Each Business a Unique Challenge: Businesses are particularly challenging due to its many variables: 1) what the business does, 2) business size and age, 3) the specific combination of people who are involved, 4) what each of them do, or are SUPPOSED to do, or SHOULD be doing, 5) the business owner's goals, 6) financial considerations, 7) the business environment they compete in, and much more. Suffice it to say that each engagement is quite different.
An experienced business coach however, can take these unique combinations of variables, and see similar and familiar patterns owners can't easily see. Looking in from the outside creates a different view. The following steps can be powerful:
Get "Buy In" First: Obviously, the active business owner must be very open to outside help, and must realize that employees' increased effectiveness is a big key to success. And the staff must be (or become) involved in the process of making positive change.

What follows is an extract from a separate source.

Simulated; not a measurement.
{"formula": "W0.5Ta0.5S2", "space_group": "R3m", "property": "random alloy", "of": {"alloy": "W1-xTaxS2", "x": 0.5}, "method": {"name": "r²SCAN+rVV10 on a special quasirandom cell of 60 atoms, at 0 K and without the entropy of mixing", "program": "The DFT code, and icet 4.0 for the arrangement", "known_error": "We have no test on such alloys, and in our tests on eight alloys of two metals, the mixing energy missed the measured or fitted one by 17 meV per atom on average, and by 48 in Cu–Au."}, "notes": ["The distances are means over each shared site's 6 nearest atoms.", "The formation energy is relative to bcc Ta, bcc W and orthorhombic S₈."], "values": {"mixing_energy_meV_per_atom": 4.1, "interaction_parameter_eV_per_shared_site": 0.049, "formation_energy_eV_per_atom": -1.057, "net_spin_moment_μB_per_atom": 0.01, "density_g_per_cm3": 7.3, "volume_Å3_per_atom": 18.69, "volume_above_vegards_law_percent": -1.0, "mean_nearest_neighbour_distances_Å": {"W–S": 2.42, "Ta–S": 2.45}}, "structure": {"cell": {"a": 3.253, "c": 18.345}, "sites": [[{"W": 0.5, "Ta": 0.5}, "3a", 0, 0, 0], ["S", "3a", 0, 0, 0.2489], ["S", "3a", 0, 0, 0.4179]], "relaxed_in": "r²SCAN+rVV10", "starting_structure": "one between the relaxed WS2 and TaS2, both begun in the structure of WS2, which is a measured one from the Crystallography Open Database"}, "ground_state": {"method": "r²SCAN+rVV10", "program": "dft", "energy_above_hull_meV_per_atom": 4}, "notes_on_the_results": {"notes": ["The cell has no gap in r²SCAN+rVV10, so HSE06 wasn't run.", "The mixing energy takes the end members on the cell's own k-points, and would be 4.1 meV per atom with them on their usual meshes. In our tests on small cells of metals, the k-points left errors of up to 4 meV per atom in the mixing energy.", "The cell's spins were started in the ferromagnetic order that was found for TaS2. No other start was tried, so a lower state may exist, and a real alloy's spins may be disordered. The mixing energy is taken from each end member's own lowest state, which for WS2 has no moments.", "The structure is the supercell's average, in WS2's symmetry, and the atoms lie up to 0.11 Å from its sites. A learned potential took the relaxation's first steps, and DFT finished it.", "Another structure of this formula, one from OQMD in space group Cmm2, lies 12 meV per atom above the crystal."]}, "run_times": {"this_property": ["r²SCAN+rVV10 single point, 7 runs: from 2 s (3 atoms, 108 k-points) to 14 s (6 atoms, 289 k-points, spin-polarised, light settings) on 4 vCPUs (AMD EPYC), summing to 68 s.", "r²SCAN+rVV10 single point, 5 runs: from 8 s (6 atoms, 392 k-points, spin-polarised, light settings) to 7.9 min (60 atoms, 100 k-points, spin-polarised) on 16 vCPUs (AMD EPYC), summing to 8.7 min.", "r²SCAN+rVV10 relaxation, 2 runs (3 atoms): 5 s (722 k-points, 4 steps) and 8 s (196 k-points, 7 steps) on 4 vCPUs.", "r²SCAN+rVV10 relaxation, 5 runs (spin-polarised): from 10 s (3 atoms, 722 k-points, 7 steps) to 15 min (60 atoms, 48 k-points, 6 steps) on 16 vCPUs (AMD EPYC), summing to 28 min.", "r²SCAN+rVV10 single point with band energies, 2 runs (3 atoms, 196 k-points): 3 s (bands at 37 k-points) and 4 s (bands at 151 k-points) on 4 vCPUs (AMD EPYC).", "r²SCAN+rVV10 single point with band energies, 3 runs (3 atoms, 4,000 k-points, spin-polarised): from 10 s (bands at 11 k-points) to 15 s (bands at 396 k-points) on 16 vCPUs (AMD EPYC), summing to 38 s.", "r²SCAN+rVV10+SOC single point with band energies, 2 runs (3 atoms, 108 k-points): 3 s (bands at 11 k-points) and 3 s (with a search for the band edges over many further k-points) on 4 vCPUs (AMD EPYC).", "The learned potential PET-MAD, first guess at the structure, which DFT may not use (3 atoms): 11 s on 4 vCPUs (Intel Xeon).", "The learned potential PET-OMat, relaxations of the shaken end members, with the choice of their supercell (60 atoms): 85 s on 4 vCPUs (Intel Xeon).", "icet and the learned potential PET-OMat, search for a special quasirandom structure, and its relaxation to start DFT from (60 atoms): 48 s on 4 vCPUs (Intel Xeon).", "r²SCAN+rVV10 relaxation, unconverged (60 atoms, 48 k-points, spin-polarised, 6 steps): 14 min on 16 vCPUs (AMD EPYC).", "Together these used 14 vCPU-hours.", "Of these, the runs added for a random alloy's supercell (methods run: r²SCAN+rVV10, a learned potential) used 14 vCPU-hours.", "A calculation may also rest on runs that weren't added for it.", "Its runs, timed or not, include those on its pure end members."]}}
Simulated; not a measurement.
{"series": "Thermal ALD from MoCl4 and Si3H8", "what_changes": "the film or its face", "about": "These values are gathered from the members' own records, and the series may have further members that aren't given here. A pair of members is compared in the methods that have both. The methods disagree on it if two put it in opposite orders, each by more than any stated margin, and it's otherwise too close to tell if one is within that margin. Signs are counted likewise. A percentage is null where the mean size is within the margin. Agreement between methods doesn't show that they're right.", "quantities": [{"quantity": "the width of the film's window of self-limited growth up to 400 °C, in K (25 for each temperature in it)", "methods_and_checks": ["Our own mean-field simulations of thermal ALD on one face of the film, every 25 °C from 50 to 650 °C, with rate constants from plane-wave DFT: rev-vdW-DF2's structures and vibrations, and each functional's single points. Doses are 10 Pa of the precursor for 2 s and 100 Pa of each co-reactant for 10 s. optB88-vdW is close kin to rev-vdW-DF2, and RPBE has no dispersion, which can give a molecule a false barrier to landing. The model has only the film's own surface and buries free carbon only where a quantity says so, so it can miss the decomposition that ends a real window. It assumes that by-products never return, so that an uphill cycle can run, that a dose of Si or B limits itself, and that just one layer of a compound film can react in a cycle, and mixes freely. It also assumes that H and a co-reactant's own species don't crowd the precursor's, though in DFT's layers they do. Many windows rest on that, so a note gives rev-vdW-DF2's value with shared crowding where it differs. Each cycle has its own list of steps, whose choice can change a carbon-bearing precursor's growth hundreds of times, and decide whether there is any. A full layer can jam, since a step's products need their whole size in it, which can give a false lack of growth. Growth can be very sensitive to those sizes: making one residue 7% smaller cut one cycle's a hundredfold, and giving fragments that differ only in H their own sizes, in place of one, moved some onsets by over 200 K, in several functionals alike. Growth counts as the film's where it's near its composition, the precursor doesn't go on depositing with its residues, and no one foreign solid stays favoured, with over one atom a nm² of its foreign elements on the face, through all the doses (in unlimited growth, the precursor's). One usually is after some dose, so a real film may be impure. All four functionals put every checked deposition from a halide, a carbonyl or RuO4 too far uphill, by about half of its enthalpy's mean size, so a lack of growth, or etching, may be false even where they agree. This model missed our pass mark against published processes (70% of each outcome right, and temperatures within 50 K, better than guessing their median and 75% in order). So did an earlier version, whose cases guided its changes. It ran at its own doses, on flat faces, and is fitted to no case, but wasn't built blind to any. Growth counted, self-limited or not, at any temperature that the paper tried, unless one foreign solid stayed favoured. The figures are rev-vdW-DF2's. Its new cases are too few for a pass. Of 6 processes that grew the metal, it grew it in 3, but all of those are just old cases with one more dose. In 6 that grew an oxide or a nitride, it grew no metal, but nothing else either. For 7 precursors, its temperatures of decomposition were a mean 226 K from the published ones (43% of the absolute temperature; +162 K with its sign), or 123 K (24%; +37 K) if their carbon can become graphite, against 85 K for guessing their median. Many of the published ones are only upper bounds, and one is disputed. On the old cases, which are no test of the changes, it grew the metal in 19 of the 24 that did (RPBE in 4, and rev-vdW-DF2 in 1 if every adsorbate crowds every other), and wrongly in 3 of the 11 that didn't. It was off by 78 K (16%; +58 K) in 18 lowest reported temperatures of growth, against 47 K for guessing, and by 267 K (50%; +255 K) in 8 of decomposition, or 126 K (24%; +37 K) with graphite, against 86 K. Temperatures outside 50 to 650 °C count as those ends, and without graphite 9 of the 15 precursors didn't decompose below 650 °C. Most of the processes that grew the metal burn the ligands of Ru, Rh or Ir, and none confirms the model's growth from a chloride, or of a silicide or an aluminide."], "members": [{"member": "Mo₃Si(110)", "note": "In rev-vdW-DF2 at 175 to 400 °C a dose converts or removes nearly all of the main solid in the one layer within reach, so with a deeper reach it might go on.", "rev-vdW-DF2": 0.0, "r²SCAN+rVV10": 0.0, "optB88-vdW": 0.0, "RPBE": 0.0}, {"member": "tetragonal MoSi₂(112)", "note": "With shared crowding, 0 K. At 350 °C rev-vdW-DF2 favours solid MoCl2 after MoCl4, by 0.08 eV an atom. The model keeps such atoms on top, for another dose to remove, so a real film may be less pure, or that solid. Up to 400 °C the film is etched as MoCl3 in only some functionals (375 to 400 °C in RPBE), so that may be their error. At 375 °C that gas's vapour pressure is about 1e-4 Pa in rev-vdW-DF2, 1e-5 Pa in r²SCAN+rVV10, 1e-5 Pa in optB88-vdW and 1e8 Pa in RPBE. In rev-vdW-DF2 at 300 to 400 °C a dose converts or removes nearly all of the main solid in the one layer within reach, so with a deeper reach it might go on. Near or below the simulated amounts of Si*, DFT's layers rebuild the face or react, so their saturation is unsure, and a real face may go on reacting.", "rev-vdW-DF2": 125.0, "r²SCAN+rVV10": 75.0, "optB88-vdW": 125.0, "RPBE": 0.0}], "agreement": {"margin": 25.0, "all methods but RPBE": {"on_each_member's_sign": {"agree": 1, "disagree": 0, "too_close_to_tell": 1}, "on_each_pair's_order": {"agree": 1, "disagree": 0}}, "all methods": {"on_each_member's_sign": {"agree": 0, "disagree": 0, "too_close_to_tell": 2}, "on_each_pair's_order": {"agree": 0, "disagree": 0, "too_close_to_tell": 1}}, "r²SCAN+rVV10 against rev-vdW-DF2": {"on_each_member's_sign": {"agree": 1, "disagree": 0, "too_close_to_tell": 1}, "on_each_pair's_order": {"agree": 1, "disagree": 0}, "mean_difference": -25.0, "mean_absolute_difference_as_percent_of_the_mean_size": 40.0, "mean_absolute_difference_in_changes_between_members_as_percent_of_their_mean_size": 40.0}, "optB88-vdW against rev-vdW-DF2": {"on_each_member's_sign": {"agree": 1, "disagree": 0, "too_close_to_tell": 1}, "on_each_pair's_order": {"agree": 1, "disagree": 0}, "mean_difference": 0.0, "mean_absolute_difference_as_percent_of_the_mean_size": 0.0, "mean_absolute_difference_in_changes_between_members_as_percent_of_their_mean_size": 0.0}, "RPBE against rev-vdW-DF2": {"on_each_member's_sign": {"agree": 0, "disagree": 0, "too_close_to_tell": 2}, "on_each_pair's_order": {"agree": 0, "disagree": 0, "too_close_to_tell": 1}, "mean_difference": -62.5, "mean_absolute_difference_as_percent_of_the_mean_size": 100.0, "mean_absolute_difference_in_changes_between_members_as_percent_of_their_mean_size": 100.0}}}]}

Hold a Group Brainstorming Session: The business coach will be the brainstorming facilitator. (S)he must know what the owner wants to realistically accomplish at the initial brainstorming session, which will normally include all of the key employees.
The facilitator will ask everyone to briefly write out their thoughts about various topics such as: what they do, what challenges they face, what they'd like to accomplish during the session, etc. Writing should only take a few minutes. With proper planning and execution, in just 3-4 hours, this session will accomplish A LOT.
An Example: Recently I held a brainstorming session for a 2-year old business with all 4 employees. Owner #1 works more than full-time, whereas Owner #2 has a full-time job elsewhere, and does occasional work for the business. Staffer #1 has been employed over a year, and Staffer #2 only about 4 months.
Soon everyone agreed that the systems in place to service clients were poor, and needed to be refined. It also became clear that Staffer #2, who was hired to do sales, had no sales experience and was interested in getting involved in other duties.
Another key issue was that Owner #1 was trying to manage and stay on top of everything, while also running himself ragged bringing in new business. Furthermore, the business was losing good clients because customer service would sometimes drop the ball, not knowing where the problems were, nor what to do about it - a demoralizing situation indeed.
WHAT WAS ACCOMPLISHED: In less than 4 hours, very significant progress was made. 1) It was discovered that communications were poor mostly because their communication software to keep track of jobs was lacking something essential, and therefore wasn't being used. Owner #2 figured out he could quickly add the missing feature himself. 2) It was decided that Staffer #2 should help service clients and do marketing (his major in school) rather than do sales. 3) Staffer #1 really shined and was given additional responsibilities, including training and supervision of Staffer #2. 4) These three accomplishment will allow Owner #1 to be able to focus less on service and more on closing more accounts.
Takeaways: These relatively simple changes will allow the business to grow more profitably with far less headaches. In a short amount of time, most small businesses could benefit by really focusing intensively with the help of an appropriate business coach, consultant or advisor.
The specific takeaways will vary, but the paybacks can be phenomenal!